Parents LP collection…partial remembrance due to trauma…Elkie Brooks, Elton John, Barbara Dickson, James Taylor and worse…Hand of Fate intervenes via inexplicable presence of a Steely Dan LP and the White album…
…Dad tries to spend what I now know to be Quality Time with me by taking me to see massive Queen gig at Milton Keynes Bowl…a blasted heath filled with seventies metal fans…to see the acts, I stand on an orange and white plastic cool box Dad has thoughtfully brought packed lunches in…This elevates me above a sea of hair and denim cutoffs…lineup is Heart…unspeakable…the Teardrop Explodes…Copey is bottled off…bottles contain a yellow liquid…who booked this lineup?..Queen arrive by helicopter…why did we bother having Punk Rock if this was going to happen afterwards?…despite the influence of Freddie Mercury live and exposure to the Flash Gordon soundtrack I grow to be a heterosexual with a hatred of stadium rock…Dad continues trying and gets me my first record…INTERMISSION…

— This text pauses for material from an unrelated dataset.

Machine-learning estimates, not calculations

1. FeCo (110) [Pm-3m] on top of Ba₂ZnSb₂ (010) [Ibam]: estimated r²SCAN+rVV10 (remark: this method failed a lab check: work of separation) ideal work of separation 1.45 J/m^2
2. P-4m2 Ga2AsP(112) [zincblende (110)] on Pnma Sb2S3(100): estimated r²SCAN+rVV10 ideal work of separation 0.34 J/m^2
3. Ho (0001) [P6₃/mmc] on top of YSi (001) [Cmcm]: estimated r²SCAN+rVV10 ideal work of separation 2.3 J/m^2
4. P-3m1 Hf2N2S(01-11) on Pnnm CaCl2(100): estimated r²SCAN+rVV10 ideal work of separation 0.47 J/m^2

…as you can see I bare my soul in this blog…so I can reveal it was Cold as Ice by Foreigner, not a Captain Beefheart bootleg or the first Burning Spear LP…
…of course this is a shocking single but it does alert me to the 10p bargain record bin in Woolworths…a formative influence…Destiny?…
…Dad redeems himself from the Freddie Mercury grooming incident by taking me to a proper gig…the Passions at Oxford Poly…we are the youngest and oldest people there respectively…not a great band but the gamine, intelligent girl singer and the really cool Echoplex guitar sound stir something up the creek of my psyche…
I was crossing the Goldhawk Road the other night to do a CD buy and saw a beautiful, sixties Rover saloon. In its window was a sticker illustrated with the picture of an old HMV logo-style gramophone. The sticker text read,` 78rpm. The right speed for me.’
Now I’m not really a Top Gear man, but all the girls at home are, although they mainly just watch the races and crashes. TG just did a feature on eco driving. You go slower, save fuel, stay alive etc. I suppose it was in the interests of balance…
…fellow vinyl enthusiasts and well informed Rat cognescenti…stay with me while I put all this together…
We’re all listening to music in the car, where the format is irrelevant, right?… radio, CD, mp3 thingy, phones…I’ve got cassettes! Who’s going to break my window and nick them? I’ve even got Superfly on original cassette, and the Antipodean psych/punk compilation tape I made at school… You understand. Anyway, we’re all hunting down these interesting records; at different speeds and different sizes, with funny covers, pressing etc when we should be at work or having an adult relationship. Then we get into the car where we spend a lot of our music listening time and all we care about is the bass, not the format.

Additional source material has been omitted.